Overproduction has long been one of the greatest challenges to the French wine industry but producers appeared to have been getting to grips with the problem. Until this year, France had successfully started a trend of reducing its output, with total production dropping 12 million litres (20 per cent) between the 2000 and 2003 vintages.
But this year French production went up 23 per cent on 2003 to 59 million hectolitres, an increase of over 11 million hectolitres - a quantity of wine equal to the production of Germany and Switzerland combined. To put the increase in even more perspective, Australia, which recently overtook France as the UK's largest source of wine, only produces 13 million hectolitres a year.
With production exceeding demand by as much as 30 per cent, many French winemakers are struggling financially, and a large part of the €70 million package agreed by the French authorities - some €40 million, to be precise - will come in the form of preferential loans for already indebted businesses.
A further €15 million will be made available in low-interest loans for wine co-operatives, while just €3.5 million will be set aside for promoting French wines - a trivial sum compared to the big budgets of New World wine producers such as California's Gallo, which is planning to invest $5 million (€3.8m) in promoting just one brand - ironically, a French red wine called Pont d'Avignon.
But it is not the paucity of cash to promote French wines which is the real problem; there are simply too many producers making too much poor quality wine.
Although the share of quality Appellation d'Origine Controlee (AOC) wines has increased steadily over the last 20 years - from 21 per cent in 1980 to around 49 per cent today - large quantities of cheaper, lower quality wines are still produced. Some 29 per cent of total French output is vin de pays (which at least has some quality restrictions) while 22 per cent is vin de table, whose production is virtually unregulated, at least in quality terms.
Vast quantities of this wine will never be drunk, and there are real fears that the latest financial package will simply allow poor quality production to continue. Granted, the government has set aside cash to finance the early retirement of some 500 or so winemakers, but this is a mere drop in the ocean compared to the thousands of tiny producers currently plying their trade making mediocre wine.
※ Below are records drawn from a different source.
CoPd3Ni8 (C2/m)

This crystal was modelled from CoNi2 (I4/mmm) by replacing 75% of the Co by Pd in an ordered pattern.

Method
r2SCAN: meta-GGA DFT, gave the structure
HSE06: hybrid DFT, relaxed for itself
PBEsol: plane-wave DFT, relaxed for itself

Computing times, on virtual CPUs of a shared AMD EPYC server
Method | k-points | One run
r2SCAN | 7×7×6 | 3 min on 2 CPUs
PBEsol | 7×7×6 | 2.2 min on 2 CPUs
HSE06 | 7×7×6 | 2.6 min on 16 CPUs
PBEsol+DMFT (w2dynamics) | 8×8×6 | not given
One run is the wall time to compute the 12-atom cell from scratch, at fixed geometry with those k-points, plus any analysis of its bands, orbitals and charges, which differs between methods. DMFT's k-points and times are for primitive cells, which can have fewer atoms, and one run covers its bands and all the iterations of its loop.

r2SCAN tends to overstate a metal's moments. HSE06 tends to make a metal's bands too wide and its moments too large, so a GGA is often nearer to measurement. Bulk CoPd3Ni8 was computed with parallel spins. At its relaxed geometry under PBEsol, the lower of two antiparallel starts ends about 35 meV per magnetic atom higher, and no other order was tried.

Properties
Property | r2SCAN | HSE06 | PBEsol
Formation energy (eV/atom) | 0.040 | −0.218 | 0.051
Spin moment per atom (μB) | 0.77 | 0.89 | 0.65
Volume per atom (Å³) | 11.83 | 12.48 | 11.55
Bulk modulus (GPa) | n/a | n/a | 220

It has no band gap in r2SCAN, and the states at the Fermi level are mainly Ni d. It has none in HSE06 either. The force field EAM disagrees on the bulk modulus, giving 156 GPa. Dynamical mean-field theory (PBEsol+DMFT in w2dynamics; U = 7.3 eV and J = 0.88 eV on Co d; U = 8.5 eV and J = 0.93 eV on Ni d; U = 5.1 eV and J = 0.7 eV on Pd d) describes the paramagnet at 600 K. Such results depend on U and J. The paramagnet is a metal whose carriers scatter off the localised d electrons of Co, so no mass enhancement is given. It has unscreened d moments of up to 1.8 μB.

Stability
At 0 K, r2SCAN finds no imaginary vibration at the zone centre. In r2SCAN it is unstable against its elements.

Structure
The crystal is monoclinic (C2/m). Its primitive cell in fractional coordinates:
a, b, c = 5.184, 5.184, 5.591 Å; α, β, γ = 103.42°, 76.58°, 89.97°
Pd 0 0 0
Pd 0 0.5 0
Pd 0.5 0 0
Co 0.5 0.5 0
Ni 0.341 0.659 0.6526
Ni 0.3425 0.1672 0.6529
Ni 0.8328 0.6575 0.6529
Ni 0.8337 0.1663 0.6536
Ni 0.6575 0.8328 0.3471
Ni 0.659 0.341 0.3474
Ni 0.1663 0.8337 0.3464
Ni 0.1672 0.3425 0.3471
Orthorhombic Cd3Zn3C2Se2 from first principles

This crystal was built from Cd3Zn3C2Te2 (Cmm2; itself made from Cd3As2 by substitution) by replacing Te by Se.

We optimised the atoms and lattice with plane-wave PBE in GPAW, keeping the symmetry. We then ran LAK (VASP) on the result. For comparison we relaxed it with the machine-learned potential PET-MAD-S 1.6.

Computing times, on virtual CPUs of a shared server
Method | k-points | One run
PBE (GPAW) | 6×6×5 | 2.1 min on 6 CPUs
LAK (VASP) | 6×6×5 | not given
PET-MAD-S 1.6 | n/a | under 1 s on 1 CPU
One run is the wall time to compute the 10-atom cell from scratch, at fixed geometry with those k-points, plus any analysis of its bands, orbitals and charges, which differs between methods.

The density of states is a broadened average over interpolated bands, and can be 20% or more from the value at the Fermi level itself. The orbitals' densities at the program's own Fermi level add up to more than the PBE density of states. Two such values in three are over 10% too low, and some by half. The formation energy's elemental references include diamond-cubic C.

The crystal is orthorhombic (Cmm2). Its primitive cell in extended XYZ format, in Å:
10
Lattice="0.6554 -5.4994 0 -5.5377 -0.0829 0 0 0 -6.2535" pbc="T T T"
C -4.077 -1.361 -1.526
C -0.806 -4.222 -1.526
Zn -2.769 -0.041 -0.356
Zn 0.328 -2.75 -0.356
Zn 0 0 -1.023
Cd 0.328 -2.75 -3.126
Cd -2.769 -0.041 -3.126
Cd -2.441 -2.791 -0.932
Se -3.701 -4.232 -4.958
Se -1.181 -1.351 -4.958

Property | PBE | PET-MAD-S 1.6 | LAK
Band gap (eV) | 0.00 | n/a | 0.11
Formation energy (eV/atom) | 0.339 | 0.249 | n/a
Volume per atom (Å³) | 19.08 | 18.60 | n/a
Density of states at E_F (states/eV per atom) | 0.04 | n/a | n/a

It has no band gap in PBE.

At 0 K, PET-MAD-S 1.6 finds it unstable, with imaginary vibration at the zone centre (down to 30i cm⁻¹). In PBE it is unstable against its elements.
Computed properties of Ag21AlSn2 (Immm)

This crystal was built from Ag7Al (Fm-3m) by replacing 66.7% of the Al by Sn in an ordered pattern.

Method
Structure relaxed by PBEsol in the program VASP. Relaxed separately: the machine-learned potential MACE-MPA-0.

Computing times, on virtual CPUs of a shared Intel Xeon server
Method | k-points | One run
PBEsol (VASP) | 8×8×8 | 5.4 min on 16 CPUs
MACE-MPA-0 | n/a | under 1 s on 1 CPU
One run is the wall time to compute the 24-atom cell from scratch, at fixed geometry with those k-points, plus any analysis of its bands, orbitals and charges, which differs between methods.

The density of states is a broadened average over interpolated bands, and can be 20% or more from the value at the Fermi level itself.

Structure
The crystal is orthorhombic, Immm (No. 71), with a = 5.784 Å, b = 8.150 Å, c = 17.334 Å. Its sites are Sn 4j (1/2, 0, 0.1660); Al 2d (0, 1/2, 0); Ag 4i (0, 0, 0.3330), 2a (0, 0, 0), 4j (0, 1/2, 0.1637), 2b (1/2, 0, 0), 8k (1/4, 1/4, 1/4), 16o (0.246, 0.256, 0.0815), 4i (0, 0, 0.1656), 2c (0, 0, 1/2).

Properties
Property | Method and value
Formation energy (eV/atom) | PBEsol gives −0.034, MACE-MPA-0 gives −0.021
Volume per atom (Å³) | PBEsol gives 17.02, MACE-MPA-0 gives 18.33
Bulk modulus (GPa) | MACE-MPA-0 gives 75
Density of states within 0.4 eV of E_F (states/eV per atom) | PBEsol gives 0.26

It has no band gap in PBEsol, and the states at the Fermi level are mainly Ag d and Ag p.

Stability
At 0 K, MACE-MPA-0 finds no imaginary vibration in a supercell of 48 atoms.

Computed properties of InCuHfSe3 (P21/m)

The starting structure is a calculated one from the Alexandria database (agm005041714).

How was it computed?
VASP relaxed the cell in r2SCAN, with PBE PAW potentials (Cu, Se, In_d, Hf_pv), a 500 eV cutoff, Gaussian smearing of 0.02 eV. That geometry also served for the hybrid HSE06 (VASP). A copy was also relaxed with PBEsol (VASP).

Computing times, on virtual CPUs of a shared AMD EPYC server
Method | k-points | One run
r2SCAN (VASP) | 3×7×3 | not given
r2SCAN (GPAW) | 3×7×3 | 12 min on 8 CPUs
PBEsol (VASP) | 3×7×3 | not given
SCAN+rVV10 (VASP) | 3×7×3 | not given
HSE06 (VASP) | 2×4×2 | not given
One run is the wall time to compute the 12-atom cell from scratch, at fixed geometry with those k-points, plus any analysis of its bands, orbitals and charges, which differs between methods.

Where are the atoms?
data_InCuHfSe3
_symmetry_space_group_name_H-M 'P21/m'
_symmetry_Int_Tables_number 11
_cell_length_a 8.739
_cell_length_b 3.835
_cell_length_c 9.317
_cell_angle_alpha 90
_cell_angle_beta 110.72
_cell_angle_gamma 90
loop_
_atom_site_label
_atom_site_fract_x
_atom_site_fract_y
_atom_site_fract_z
Cu1 0.0799 0.75 0.0984
Se1 0.1149 0.75 0.3691
Se2 0.4637 0.25 0.65
Se3 0.2245 0.25 0.0382
In1 0.782 0.25 0.2431
Hf1 0.3131 0.25 0.3359

What is known of its stability?
At 0 K, the machine-learned potential PET-OMat-S finds no imaginary vibration in a supercell of 24 atoms.

What does the calculation predict?
Method | Band gap (eV) | Formation energy (eV/atom) | Volume per atom (Å³) | Harmonic-mean hole mass (m_e)
r2SCAN | 0.61 | −0.935 | 24.34 | 0.38
HSE06 | 0.94 | n/a | n/a | n/a
PBEsol | 0.12 | −0.794 | 23.07 | n/a

In r2SCAN the gap is nearly direct; the valence edge is mainly Se p and In s; the conduction edge is mainly Hf d.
Computed properties of KNaTa2O6 (Fm-3m)

The starting structure is that of KTaO3 (Pm-3m), with 1/2 of the K replaced by Na in one ordered arrangement.

VASP relaxed the cell in HSE06, with PBE PAW potentials (O, Na_pv, K_sv, Ta_pv), a 520 eV cutoff, Gaussian smearing of 0.02 eV, 25% exact exchange screened at 0.2 1/Å, and energies, forces and stresses corrected to twice the k-points along each axis by r2SCAN's change. A copy was also relaxed with r2SCAN (VASP) and the machine-learned potential MACE-MPA-0+D3(BJ).

Computing times, on virtual CPUs of a shared AMD EPYC server
Method | k-points | One run
HSE06 (VASP) | 4×4×4 | not given
r2SCAN (VASP) | 5×5×5 | not given
SCAN (GPAW) | 5×5×5 | 4.7 min on 2 CPUs
MGGAC (VASP) | 5×5×5 | not given
r2SCANh (VASP) | 3×3×3 | not given
MACE-MPA-0+D3(BJ) | n/a | 1.2 s on 1 CPU
One run is the wall time to compute the 10-atom cell from scratch, at fixed geometry with those k-points, plus any analysis of its bands, orbitals and charges, which differs between methods. Semilocal runs correct the energies, forces and stresses of HSE06 (VASP) for a coarse k-mesh, and a single run's time leaves them out.

The crystal is cubic (Fm-3m). Its primitive cell in extended XYZ format, in Å:
10
Lattice="0 3.965 3.965 3.965 0 3.965 3.965 3.965 0" pbc="T T T"
O 1.982 3.965 1.982
O 1.982 1.982 3.965
O 3.965 1.982 1.982
O 1.982 0 1.982
O 1.982 1.982 0
O 0 1.982 1.982
Na 3.965 3.965 3.965
K 0 0 0
Ta 1.982 1.982 1.982
Ta 5.947 5.947 5.947

Ta has 6 O at 1.98 Å.

Property | HSE06 | r2SCAN | MACE-MPA-0+D3(BJ)
Band gap (eV) | 3.61 | 2.67 | n/a
Formation energy (eV/atom) | −2.756 | −2.927 | −2.861
Volume per atom (Å³) | 12.47 | 12.54 | 12.67
Bulk modulus (GPa) | n/a | n/a | 187
Harmonic-mean electron mass (m_e) | n/a | 0.419 | n/a
Shear modulus (GPa) | n/a | n/a | 111

In HSE06 the gap is direct; the valence edge is mainly O p; the conduction edge is mainly Ta d.

At 0 K, PBEsol in the program VASP finds a vibration that is very soft or unstable.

Computed properties of Sn4TeSeS6 (C2)

This crystal was built from SnS2 (Fd-3m) by relaxing it anew from a structure of space group I-42d, then replacing 25% of the S by Se in an ordered pattern, then making a 1 + 1 superlattice of Se and Te (001) planes ({101} on the underlying tetragonal axes).

How was it computed?
Structure relaxed by r2SCAN in the program VASP. Also run on that structure: G0W0@PBE (VASP). Relaxed separately: PBEsol (VASP).

Computing times, on virtual CPUs of a shared server
Method | k-points | One run
r2SCAN (VASP) | 5×4×2 | not given
r2SCAN (GPAW) | 5×4×2 | 8.4 min on 8 CPUs
PBEsol (VASP) | 5×4×2 | not given
GLLB-SC (GPAW) | 5×4×2 | 1.8 min on 8 CPUs
HSE06@PBE (GPAW) | 3×2×1 | 47 s on 4 CPUs
G0W0@PBE (VASP) | 2×2×1 | not given
One run is the wall time to compute the 12-atom cell from scratch, at fixed geometry with those k-points, plus any analysis of its bands, orbitals and charges, which differs between methods.

The G0W0@PBE gap is rough, as its k-mesh is coarse. Spin-orbit coupling is left out of the properties listed below, though the crystal holds Te. The formation energy's elemental references include the S8 molecule.

Where are the atoms?
{"space_group": "C2 (No. 5)", "abc_angstrom": [11.604, 5.964, 12.122], "angles": [90, 117.42, 90], "sites": [["S", "4c", 0.3872, 0.3045, 0.1428], ["S", "4c", 0.1203, 0.3018, 0.3745], ["Te", "2a", 0, 0.3486, 0], ["Se", "2b", 0, 0.8195, 0.5], ["S", "4c", 0.2472, 0.3173, 0.7437], ["Sn", "4c", 0.0668, 0.0608, 0.1965], ["Sn", "4c", 0.4403, 0.0566, 0.3175]]}

What does the calculation predict?
Method | Band gap (eV) | Formation energy (eV/atom) | Volume per atom (Å³) | Harmonic-mean electron mass (m_e)
r2SCAN | 1.88 | −0.377 | 31.03 | 0.351
G0W0@PBE | 2.54 | n/a | n/a | n/a
PBEsol | 1.27 | −0.271 | 29.29 | 0.251

In r2SCAN the gap is nearly direct in this ordered cell; the valence edge is mainly Te p and S p; the conduction edge is mainly S p and Sn s.

What is known of its stability?
At 0 K, the machine-learned potential PET-OMat-S+D3(BJ) finds no imaginary vibration in a supercell of 48 atoms.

Al6WO12 (R-3)

Al6WO12 was modelled from In6WO12 (R-3) by replacing In by Al.

Method
The geometry is from PBE (VASP, 520 eV cutoff) under symmetry constraints. Single-point runs followed with the hybrid HSE06@PBE (GPAW) and r2SCAN (VASP). Values from the machine-learned potential MACE-MPA-0 follow a separate relaxation.

Computing times, on virtual CPUs of a shared server
Method | k-points | One run
PBE (VASP) | 4×4×4 | not given
r2SCAN (VASP) | 4×4×4 | not given
HSE06@PBE (GPAW) | 2×2×2 | 81 s on 4 CPUs
MACE-MPA-0 | n/a | under 1 s on 1 CPU
One run is the wall time to compute the 19-atom cell from scratch, at fixed geometry with those k-points, plus any analysis of its bands, orbitals and charges, which differs between methods.

Spin-orbit coupling is left out of the properties listed below, though the crystal holds W.

Structure
The crystal is trigonal, R-3 (No. 148, hexagonal axes), with a = 8.689 Å, c = 8.128 Å. Its sites are O 18f (0.1966, 0.2067, 0.386), 18f (0.1852, 0.0000, 0.130); Al 18f (0.1126, 0.4286, 0.032); W 3a (0, 0, 0). Al has 6 O at 1.86 to 2.04 Å; W has 6 O at 1.92 Å.

Stability
At 0 K, MACE-MPA-0 finds no imaginary vibration at the zone centre.

Properties
Property | Method and value
Band gap (eV) | PBE gives 3.07, HSE06@PBE gives 4.89, r2SCAN gives 3.42
Formation energy (eV/atom) | PBE gives −2.710
Volume per atom (Å³) | PBE gives 9.32, MACE-MPA-0 gives 9.34
Bulk modulus (GPa) | MACE-MPA-0 gives 211

In PBE the gap is indirect; the valence edge is mainly O p; the conduction edge is mainly W d and O p.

YNi2Ge (Pnma)

The starting structure is that of YPd2Si (Pnma), with Pd replaced by Ni, and Si replaced by Ge.

VASP relaxed the atoms and the lattice in PBE, with PBE PAW potentials (Ni_pv, Ge_d, Y_sv), a 520 eV cutoff, Gaussian smearing of 0.1 eV and 4×4×5 k-points along the computed cell's own vectors. The spins are collinear and spin–orbit coupling is left out, so no moment has an orbital part. An atom's moment is the part within a sphere round it, so the atoms' moments needn't add up to the cell's.

Computing times, on virtual CPUs of a shared Intel Xeon server
Method | k-points | Work | Runs | Total CPU time
PBE (VASP) | 4×4×5 | 1 cell of 16 atoms, relaxed | 5 | 3.8 h
A total includes any relaxation, mostly from another method's geometry, and further runs for band edges, spin states, other properties or references, whose cells and meshes can differ.

The PBE formation energy is against the pure elements, each relaxed by the same method, and has no fitted corrections. In a test on known compounds, such values lay typically 0.05 eV per atom from measured enthalpies, and over 0.18 in one case of ten. It doesn't show whether the crystal is stable against other compounds.

Property | Method and value
Net spin moment of the 16-atom cell | PBE gives 0.00 μB
Formation energy | PBE gives −0.629 eV/atom
Volume | PBE gives 15.95 Å³ per atom

In PBE the state given has no atom with a moment of 0.1 μB or more, and no gap or one of under 0.1 eV. Its spins started with sizes of 1.5 μB on Ni. The crystal was first relaxed from a start with parallel spins, and two other patterns of signs were then tried at that geometry. Both ended with much the same moments as the first. An order that wasn't tried may lie lower. The relaxation kept the symmetry of the atoms and their starting spins. Any distortions of under 0.02 Å were then averaged out.

The crystal is orthorhombic (Pnma). Its 16-atom cell in POSCAR format:
YNi2Ge
1.0
7.14 0 0
0 6.504 0
0 0 5.4958
Ni Ge Y
8 4 4
Direct
0.6733 0.5575 0.0845
0.6733 0.9425 0.0845
0.1733 0.5575 0.4155
0.3267 0.4425 0.9155
0.8267 0.4425 0.5845
0.3267 0.0575 0.9155
0.1733 0.9425 0.4155
0.8267 0.0575 0.5845
0.8763 0.75 0.3474
0.1237 0.25 0.6526
0.6237 0.25 0.8474
0.3763 0.75 0.1526
0.9693 0.25 0.1527
0.4693 0.25 0.3473
0.5307 0.75 0.6527
0.0307 0.75 0.8473

Spin moments in μB, in the same order of atoms:
PBE: 0.00 0.00 0.00 0.00 0.00 0.00 0.00 0.00 0.00 0.00 0.00 0.00 0.00 0.00 0.00 0.00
Crystal record: TaW3N4 (Cmm2)

TaW3N4 was built from TaNb3N4 (Cmm2; itself made from NbN by substitution) by replacing Nb by W.

The geometry is from r2SCAN (our DFT code, 500 eV cutoff) under symmetry constraints. Values from PBEsol (our DFT code) follow a separate relaxation.

Computing times, on virtual CPUs of a shared Intel Xeon server
Method | k-points | One run
r2SCAN (our DFT code) | 8×8×7 | 2.6 min on 1 CPU
r2SCAN (VASP) | 8×8×7 | not given
PBEsol (our DFT code) | 8×8×7 | 2.1 min on 1 CPU
r2SCAN+D3(BJ) (our DFT code) | 8×8×7 | 2.4 min on 1 CPU
HSE06 (our DFT code) | 8×8×7 | 5 min on 4 CPUs
One run is the wall time to compute the 8-atom cell from scratch, at fixed geometry with those k-points, plus any analysis of its bands, orbitals and charges, which differs between methods.

The resistivity is only the part that phonons cause in a perfect, ordered crystal, by the Boltzmann equation with harmonic phonons and no thermal expansion. In tests, half of 74 compounds measured 1.1 to 2 times r2SCAN's value, or 1.2 to 2.1 times PBEsol's, in part from their defects. A quarter measured more, carbides often several times as much, and a few about a third less than was computed. Spin-orbit coupling is left out, and can matter with Ta or W: in tests with Ta, W, Re, Ir and Pt, leaving it out put the resistivity 4 to 36% low. With a mean free path under about 3 nm a real metal's resistivity begins to saturate. That is left out, and may be why PBEsol puts titanium's and vanadium's about 25% high. The mean over directions is the inverse of the mean conductivity, and is near a polycrystal's value.

{"space_group": "Cmm2 (No. 35)", "abc_angstrom": [5.752, 5.766, 4.981], "angles": [90, 90, 90], "sites": [["N", "4c", 0.25, 0.25, 0.3347], ["N", "4e", 0, 0.2446, 0.832], ["W", "2b", 0, 0.5, 0.1608], ["W", "4d", 0.2561, 0, 0.6695], ["Ta", "2a", 0, 0, 0.1668]]}

Method | Formation energy (eV/atom) | Volume per atom (Å³) | Resistivity from phonons at 300 K (mean over directions), in μΩ cm | Bulk modulus (GPa)
r2SCAN | −0.460 | 10.32 | n/a | n/a
PBEsol | −0.550 | 10.19 | 30.3 | 394

It has no band gap in r2SCAN, and the states at the Fermi level are mainly W d. It has none in HSE06 either.

At 0 K, PBEsol finds no imaginary vibration in a supercell of 144 atoms.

La3CuPbS7 (P63)

La3CuPbS7 was derived from La3CuSnS7 (P63) by replacing Sn by Pb.

Our DFT code relaxed the cell in HSE06, with our DFT code's soft PAW datasets, plane waves to 420 eV, Gaussian smearing of 0.02 eV, and energies, forces and stresses corrected to twice the k-points along each axis by r2SCAN's change. That geometry also served for r2SCAN+SOC (our DFT code). A copy was also relaxed with r2SCAN (our DFT code) and the machine-learned potential SevenNet-0.

Computing times, on virtual CPUs of a shared Intel Xeon server
Method | k-points | One run
HSE06 (our DFT code) | 2×2×2 | 3 min on 2 CPUs
r2SCAN (our DFT code) | 3×3×4 | 2.2 min on 4 CPUs
r2SCAN+SOC (our DFT code) | 3×3×4 | 3.5 min on 6 CPUs
sX-LDA (VASP) | 2×2×2 | not given
SevenNet-0 | n/a | under 1 s on 1 CPU
One run is the wall time to compute the 24-atom cell from scratch, at fixed geometry with those k-points, plus any analysis of its bands, orbitals and charges, which differs between methods. Semilocal runs correct the energies, forces and stresses of HSE06 (our DFT code) for a coarse k-mesh, and a single run's time leaves them out.

The formation energy's elemental references include the S8 molecule. The HSE06 k-mesh is coarse, which can put its gap about 0.1 eV off.

Property | HSE06 | r2SCAN | r2SCAN+SOC | SevenNet-0
Band gap (eV) | 1.83 | 0.92 | 1.11 | n/a
Formation energy (eV/atom) | −1.631 | −1.714 | n/a | −1.448
Volume per atom (Å³) | 23.87 | 24.09 | n/a | 24.36
Bulk modulus (GPa) | 47 | 49 | n/a | 42
Harmonic-mean electron mass (m_e) | n/a | 0.697 | n/a | n/a
Harmonic-mean hole mass (m_e) | n/a | 1.33 | n/a | n/a

In HSE06 the gap is nearly direct.

At 0 K, PBEsol in our DFT code finds no imaginary vibration at the zone centre.

{"space_group": "P63 (No. 173)", "abc_angstrom": [10.279, 10.279, 6.26], "angles": [90, 90, 120], "sites": [["S", "2b", 0.6667, 0.3333, 0.3115], ["S", "6c", 0.0849, 0.5697, 0.2449], ["S", "6c", 0.2523, 0.1507, 0.0409], ["Cu", "2a", 0, 0, 0.0637], ["Pb", "2b", 0.3333, 0.6667, 0.4218], ["La", "6c", 0.3573, 0.2175, 0.4904]]}

Pb has 4 S at 2.44 to 2.49 Å.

The fear is that the cash offered by the government will simply allow these companies to continue operating - companies which in any other industry would have long succumbed to market forces and fallen by the wayside.
The cash could undoubtedly be better spent on investing in the AOC system, not least in making it less impenetrable to a wine-drinking public demanding simple-to-understand, value-for-money wines - a demand which is currently being met primarily by New World producers.